WORK TO COMPLETE ▸ Begin at the top of the records and copy each line exactly. The line containing "O 3.609 -7.842 4.837" is the last one to include.

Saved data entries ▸
K 3.166 -12.915 2.886
K 6.488 -12.073 2.934
K 9.591 -11.296 2.888
K 7.386 -8.902 2.926
K 1.856 -7.349 2.881
K 8.299 -5.785 2.872
K 2.453 -4.269 2.886
K 5.842 -3.487 2.889
K 9.299 -2.711 2.917
K 0.38 -2.071 2.895
K 4.068 -9.725 2.96
K 5.044 -6.507 2.957
O -0.014 -5.758 3.495
O 5.032 -13.349 4.731
O -0.476 -11.883 4.734
O 0.556 -8.73 4.72
O 7.706 -3.973 4.724
O 8.316 -12.597 4.805
O 2.797 -11.013 4.824
O 5.955 -10.321 4.792
O 9.053 -9.432 4.845
O 3.609 -7.842 4.837
O 6.89 -7.044 4.834
O 9.806 -6.424 4.849
O 2.25 -2.396 4.791
O 4.603 -4.784 4.88
O 11.048 -3.074 4.929
O 1.587 -5.362 4.989
In -0.008 -6.728 5.54
In 6.897 -13.957 5.786
Ir 10.077 -13.138 5.835
In 1.388 -12.352 5.814
Ir 4.584 -11.567 5.8
Ir 7.767 -10.799 5.796
In 10.969 -9.954 5.794
Ir 2.302 -9.192 5.801
In 5.491 -8.422 5.814
Ir 6.415 -5.256 5.835
In 9.627 -4.48 5.773
In 4.124 -2.872 5.824
Ir 8.62 -7.646 5.885
Ir 3.247 -6.033 5.889
Ir 0.957 -3.648 5.91
O 1.865 -7.377 6.741
O 6.387 -12.058 6.769
O 9.54 -11.327 6.786
O 4.071 -9.776 6.798
O 7.31 -9.04 6.841
O 10.445 -8.11 6.836
O 8.174 -5.814 6.834
O 8.752 -14.424 6.872
O -0.016 -13.665 6.853
O 3.286 -12.837 6.893
O 0.974 -10.462 6.872
O 5.085 -6.537 6.85
O 11.482 -4.964 6.875
O 2.769 -4.221 6.875
O 5.982 -3.458 6.895
K 10.56 -14.991 8.728
K 1.824 -14.259 8.712
K 5.099 -13.374 8.737
K 8.239 -12.626 8.702
K -0.49 -11.858 8.698
K 2.793 -10.991 8.726
K 5.902 -10.315 8.691
K 9.099 -9.442 8.671
K 0.499 -8.6 8.679
K 3.611 -7.881 8.679
K 6.894 -7.109 8.688
K 10.035 -6.324 8.712
K 1.432 -5.557 8.688
K 4.573 -4.78 8.71
K 7.802 -3.961 8.745
O 1.366 -12.413 10.516
O 10.939 -9.915 10.495
O 5.434 -8.457 10.549
O 9.097 -16.306 10.645
O 0.567 -15.548 10.602
O 3.664 -14.789 10.568
O 6.917 -13.904 10.644
O 10.068 -13.229 10.605
O 4.634 -11.542 10.646
O 7.716 -10.849 10.553
O 2.352 -9.171 10.627
O 8.69 -7.565 10.622
O 0.035 -6.881 10.591
O 3.175 -6.029 10.649
O 6.457 -5.286 10.591
Ir 0.037 -13.717 11.543
Ir 2.325 -16.066 11.624
Ir 8.704 -14.47 11.616
In 3.221 -12.891 11.628
In 9.626 -11.289 11.628
Ir 4.12 -9.737 11.617
In 7.313 -8.95 11.614
Ir 10.501 -8.138 11.559
Ir 1.837 -7.371 11.588
In -0.444 -5.012 11.62

Relaxed structures: B3NP2

Films of B3NP2 with (100) faces were cut to different thicknesses. Each has the bulk's composition, and bare surfaces. Indices refer to the conventional cell of the ordered crystal (Imm2). The in-plane lattice was held at the bulk's, and all atoms relaxed.

The (100) surface of B3NP2 (Imm2), 4.5 Å film, relaxed in r2SCAN (VASP):
18
Lattice="4.2442 0 0 0 9.0354 0 0 0 15.9918" pbc="T T F"
P 3.164 3.021 6.266
P 3.164 6.014 6.266
N 3.007 0 6.649
B 2.396 1.303 6.754
B 2.396 7.732 6.754
B 2.083 4.518 6.864
B 3.9 0 7.996
P 0.929 1.507 7.996
B 0.041 3.217 7.996
N 0.998 4.518 7.996
B 0.041 5.819 7.996
P 0.929 7.529 7.996
B 2.083 4.518 9.128
B 2.396 1.303 9.237
B 2.396 7.732 9.237
N 3.007 0 9.342
P 3.164 3.021 9.726
P 3.164 6.014 9.726

The (100) surface of B3NP2 (Imm2), 4.5 Å film, relaxed in PBEsol (VASP):
18
Lattice="4.2345 0 0 0 9.0121 0 0 0 15.9918" pbc="T T F"
P 3.168 3.019 6.264
P 3.168 5.993 6.264
N 2.994 0 6.65
B 2.397 1.308 6.771
B 2.397 7.705 6.771
B 2.083 4.506 6.88
B 3.867 0 7.996
P 0.916 1.51 7.996
B 0.033 3.225 7.996
N 0.988 4.506 7.996
B 0.033 5.787 7.996
P 0.916 7.502 7.996
B 2.083 4.506 9.112
B 2.397 1.308 9.221
B 2.397 7.705 9.221
N 2.994 0 9.342
P 3.168 3.019 9.728
P 3.168 5.993 9.728

The (100) surface of B3NP2 (Imm2), 6.0 Å film, relaxed in r2SCAN (VASP):
24
Lattice="4.2442 0 0 0 9.0354 0 0 0 17.4877" pbc="T T F"
P 3.151 3.013 6.294
P 3.151 6.022 6.294
N 3.06 0 6.8
B 2.406 1.296 6.806
B 2.406 7.739 6.806
B 2.074 4.518 6.923
B 0.086 3.21 7.931
B 0.086 5.826 7.931
B 3.99 0 8.004
P 0.974 1.495 7.981
N 0.986 4.518 7.973
P 0.974 7.54 7.981
N 3.108 0 9.515
P 3.096 3.023 9.506
B 1.867 4.518 9.484
P 3.096 6.013 9.506
B 2.208 1.308 9.557
B 2.208 7.727 9.557
B 4.196 0 10.565
B 0.284 3.222 10.682
N 0.938 4.518 10.688
B 0.284 5.814 10.682
P 1.029 1.504 11.194
P 1.029 7.531 11.194

The (100) surface of B3NP2 (Imm2), 6.0 Å film, relaxed in PBEsol (VASP):
24
Lattice="4.2345 0 0 0 9.0121 0 0 0 17.4877" pbc="T T F"
P 3.154 3.016 6.312
P 3.154 5.996 6.312
N 3.049 0 6.796
B 2.403 1.298 6.815
B 2.403 7.714 6.815
B 2.076 4.506 6.953
B 3.963 0 8.01
P 0.962 1.494 7.979
B 0.089 3.213 7.95
N 0.984 4.506 8.002
B 0.089 5.799 7.95
P 0.962 7.518 7.979
N 3.101 0 9.486
B 2.206 1.293 9.538
P 3.079 3.012 9.508
B 1.846 4.506 9.478
P 3.079 6 9.508
B 2.206 7.719 9.538
B 4.193 0 10.534
B 0.286 3.208 10.673
N 0.932 4.506 10.691
B 0.286 5.804 10.673
P 1.037 1.49 11.176
P 1.037 7.522 11.176

The (100) surface of B3NP2 (Imm2), 7.5 Å film, relaxed in r2SCAN (VASP):
30
Lattice="4.2442 0 0 0 9.0354 0 0 0 18.9837" pbc="T T F"
P 3.16 3.019 6.282
P 3.16 6.016 6.282
N 3.071 0 6.82
B 2.424 1.296 6.81
B 2.424 7.74 6.81
B 2.103 4.518 6.945
B 0.084 3.222 7.939
B 0.084 5.814 7.939
P 0.964 1.503 7.968
N 1.018 4.518 8.037
P 0.964 7.532 7.968
B 3.974 0 8.083
N 3.094 0 9.492
B 2.228 1.329 9.492
P 3.167 3.052 9.492
B 1.856 4.518 9.492
P 3.167 5.983 9.492
B 2.228 7.706 9.492
B 3.974 0 10.9
N 1.018 4.518 10.946
P 0.964 1.503 11.015
B 0.084 3.222 11.044
B 0.084 5.814 11.044
P 0.964 7.532 11.015
B 2.103 4.518 12.038
N 3.071 0 12.164
B 2.424 1.296 12.173
B 2.424 7.74 12.173
P 3.16 3.019 12.701
P 3.16 6.016 12.701

The (100) surface of B3NP2 (Imm2), 7.5 Å film, relaxed in PBEsol (VASP):
30
Lattice="4.2345 0 0 0 9.0121 0 0 0 18.9837" pbc="T T F"
P 3.16 3.018 6.292
P 3.16 5.994 6.292
N 3.064 0 6.834
B 2.426 1.299 6.831
B 2.426 7.713 6.831
B 2.105 4.506 6.97
B 0.085 3.226 7.949
B 0.085 5.786 7.949
P 0.954 1.504 7.976
P 0.954 7.508 7.976
B 3.955 0 8.096
N 1.013 4.506 8.053
N 3.085 0 9.492
B 2.229 1.322 9.492
P 3.154 3.048 9.492
B 1.832 4.506 9.492
P 3.154 5.964 9.492
B 2.229 7.69 9.492
B 3.955 0 10.888
N 1.013 4.506 10.931
P 0.954 1.504 11.007
B 0.085 3.226 11.035
B 0.085 5.786 11.035
P 0.954 7.508 11.007
B 2.105 4.506 12.014
N 3.064 0 12.15
B 2.426 1.299 12.153
B 2.426 7.713 12.153
P 3.16 3.018 12.692
P 3.16 5.994 12.692

The (100) surface of B3NP2 (Imm2), 9.0 Å film, relaxed in r2SCAN (VASP):
36
Lattice="4.2442 0 0 0 9.0354 0 0 0 20.4796" pbc="T T F"
P 3.161 3.022 6.302
P 3.161 6.013 6.302
B 2.428 1.297 6.819
B 2.428 7.738 6.819
N 3.074 0 6.854
B 2.103 4.518 6.968
B 0.094 3.225 7.949
B 0.094 5.81 7.949
P 0.971 1.502 7.96
P 0.971 7.533 7.96
B 3.998 0 8.086
N 1.022 4.518 8.056
N 3.113 0 9.533
B 2.231 1.319 9.484
P 3.159 3.039 9.487
P 3.159 5.996 9.487
B 2.231 7.716 9.484
B 1.859 4.518 9.563
B 3.981 0 10.916
N 0.991 4.518 10.947
P 1.037 1.479 10.993
B 0.109 3.199 10.996
B 0.109 5.837 10.996
P 1.037 7.557 10.993
N 3.144 0 12.423
B 1.876 4.518 12.393
B 2.216 1.292 12.531
P 3.093 3.016 12.52
P 3.093 6.02 12.52
B 2.216 7.743 12.531
B 4.225 0 13.512
N 0.952 4.518 13.626
B 0.306 3.22 13.661
B 0.306 5.815 13.661
P 1.039 1.495 14.178
P 1.039 7.54 14.178

The (100) surface of B3NP2 (Imm2), 9.0 Å film, relaxed in PBEsol (VASP):
36
Lattice="4.2345 0 0 0 9.0121 0 0 0 20.4796" pbc="T T F"
P 3.164 3.024 6.324
P 3.164 5.988 6.324
B 2.429 1.301 6.843
B 2.429 7.711 6.843
N 3.065 0 6.872
B 2.108 4.506 7.006
P 0.959 1.504 7.967
B 0.098 3.231 7.971
B 0.098 5.781 7.971
P 0.959 7.508 7.967
B 3.978 0 8.105
N 1.022 4.506 8.09
N 3.104 0 9.528
B 2.231 1.311 9.478
P 3.146 3.032 9.497
P 3.146 5.98 9.497
B 2.231 7.702 9.478
B 1.838 4.506 9.572
B 3.955 0 10.907
P 1.029 1.474 10.982
B 0.114 3.196 11.001
N 0.987 4.506 10.951
B 0.114 5.817 11.001
P 1.029 7.538 10.982
N 3.139 0 12.389
B 1.86 4.506 12.375
B 2.215 1.275 12.509
P 3.076 3.002 12.512
P 3.076 6.01 12.512
B 2.215 7.737 12.509
B 4.225 0 13.473
B 0.312 3.205 13.636
N 0.948 4.506 13.608
B 0.312 5.807 13.636
P 1.047 1.482 14.155
P 1.047 7.53 14.155

C 1.356 0.789 17.417
H 1.898 1.706 17.623
C 4.469 0.18 17.715
H 0.3 0.721 17.656
C 5.887 6.896 17.752
C -0.653 7.956 17.809
C -3.531 6.12 17.86
Hf -2.922 8.38 18.904
C 4.476 0.719 19.032
C 5.406 7.16 19.065
C -3.288 5.889 19.25
C -0.52 7.626 19.193
H 4.352 1.759 19.291
H 4.527 7.735 19.314
H -0.337 6.642 19.594
H -2.489 5.294 19.661
C -0.622 8.832 19.947
C 6.282 6.529 19.992
C 1.757 0.236 20.838
H 0.666 0.306 20.904
H 2.166 1.252 20.877
H -0.562 8.918 21.02
H 6.182 6.538 21.066
H -3.204 8.905 21.744

A slab (N36O24Ti48), relaxed in vdW-DF2 with the first 48 atoms held:
108
Lattice="10.6041 0 0 -5.3021 9.1834 0 0 0 30.744" pbc="T T F"
O 1.768 0 5.124
O 7.069 0 5.124
O -0.883 1.531 5.124
O 4.418 1.531 5.124
O 1.768 3.061 5.124
O 7.069 3.061 5.124
O -0.883 4.592 5.124
O 4.418 4.592 5.124
O -3.535 6.122 5.124
O 1.768 6.122 5.124
O -0.883 7.653 5.124
O 4.418 7.653 5.124
Ti 3.534 0 6.098
Ti 8.837 0 6.098
Ti 0.883 1.531 6.098
Ti 6.186 1.531 6.098
Ti -1.768 3.061 6.098
Ti 3.534 3.061 6.098
Ti 0.883 4.592 6.098
Ti 6.186 4.592 6.098
Ti -1.768 6.122 6.098
Ti 3.534 6.122 6.098
Ti -4.418 7.653 6.098
Ti 0.883 7.653 6.098
N 0 0 7.348
N 5.302 0 7.348
N 2.651 1.531 7.348
N 7.953 1.531 7.348
N 0 3.061 7.348
N 5.302 3.061 7.348
N -2.651 4.592 7.348
N 2.651 4.592 7.348
N 0 6.122 7.348
N 5.302 6.122 7.348
N -2.651 7.653 7.348
N 2.651 7.653 7.348
Ti 1.768 0 8.597
Ti 7.069 0 8.597
Ti -0.883 1.531 8.597
Ti 4.418 1.531 8.597
Ti 1.768 3.061 8.597
Ti 7.069 3.061 8.597
Ti -0.883 4.592 8.597
Ti 4.418 4.592 8.597
Ti -3.535 6.122 8.597
Ti 1.768 6.122 8.597
Ti -0.883 7.653 8.597
Ti 4.418 7.653 8.597
N 0.884 1.532 9.836
N 6.174 1.532 9.827
N -1.763 3.061 9.85
N -1.76 6.112 9.827
N 3.541 6.135 9.827
N 3.532 0.004 9.85
N 8.841 0.003 9.851
N 3.531 3.059 9.851
N 0.883 4.588 9.851
N 6.187 4.593 9.858
N -4.418 7.658 9.851
N 0.884 7.654 9.858
Ti 5.296 0.033 11.096
Ti 7.898 1.53 11.057
Ti 5.292 3.033 11.089
Ti -2.619 4.601 11.097
Ti 2.682 4.644 11.057
Ti -0.02 6.1 11.091
Ti 5.281 6.147 11.09
Ti -2.623 7.605 11.058
Ti 2.685 7.649 11.09
Ti 0.037 0.064 11.153
Ti 2.583 1.533 11.15
Ti 0.035 3.006 11.151
N 7.064 0.012 12.349
N 4.424 1.533 12.349
N 9.669 1.532 12.306
N 1.796 3.109 12.307
N 4.413 4.605 12.347
N -3.521 6.122 12.349
N 1.782 6.125 12.347
N -3.507 9.141 12.308
N 7.061 3.051 12.352
N -0.886 4.599 12.35
N -0.888 7.641 12.352
N 4.418 7.652 12.35
Ti 3.491 0.021 13.528
Ti 8.873 0.039 13.527
Ti -1.725 3.035 13.528
Ti 3.491 3.054 13.526
Ti 0.898 4.549 13.526
Ti -4.402 7.704 13.526
Ti 6.198 4.604 13.621
Ti 0.884 7.669 13.62
Ti 6.205 1.548 13.791
Ti -1.762 6.143 13.787
Ti 3.529 6.117 13.794
O 5.323 0.01 14.555
O 7.946 1.531 14.58
O 5.32 3.059 14.558
O -2.652 4.614 14.556
O 2.658 4.603 14.578
O -0.01 6.136 14.557
O 5.287 6.109 14.558
O -2.645 7.644 14.578
O 2.648 7.634 14.56
O 2.688 1.532 14.73
O -0.015 3.092 14.732
O 5.288 9.156 14.729
Ti 0.887 1.533 15.145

RESULT OF THE TASK ▸
K 3.166 -12.915 2.886
K 6.488 -12.073 2.934
K 9.591 -11.296 2.888
K 7.386 -8.902 2.926
K 1.856 -7.349 2.881
K 8.299 -5.785 2.872
K 2.453 -4.269 2.886
K 5.842 -3.487 2.889
K 9.299 -2.711 2.917
K 0.38 -2.071 2.895
K 4.068 -9.725 2.96
K 5.044 -6.507 2.957
O -0.014 -5.758 3.495
O 5.032 -13.349 4.731
O -0.476 -11.883 4.734
O 0.556 -8.73 4.72
O 7.706 -3.973 4.724
O 8.316 -12.597 4.805
O 2.797 -11.013 4.824
O 5.955 -10.321 4.792
O 9.053 -9.432 4.845
O 3.609 -7.842 4.837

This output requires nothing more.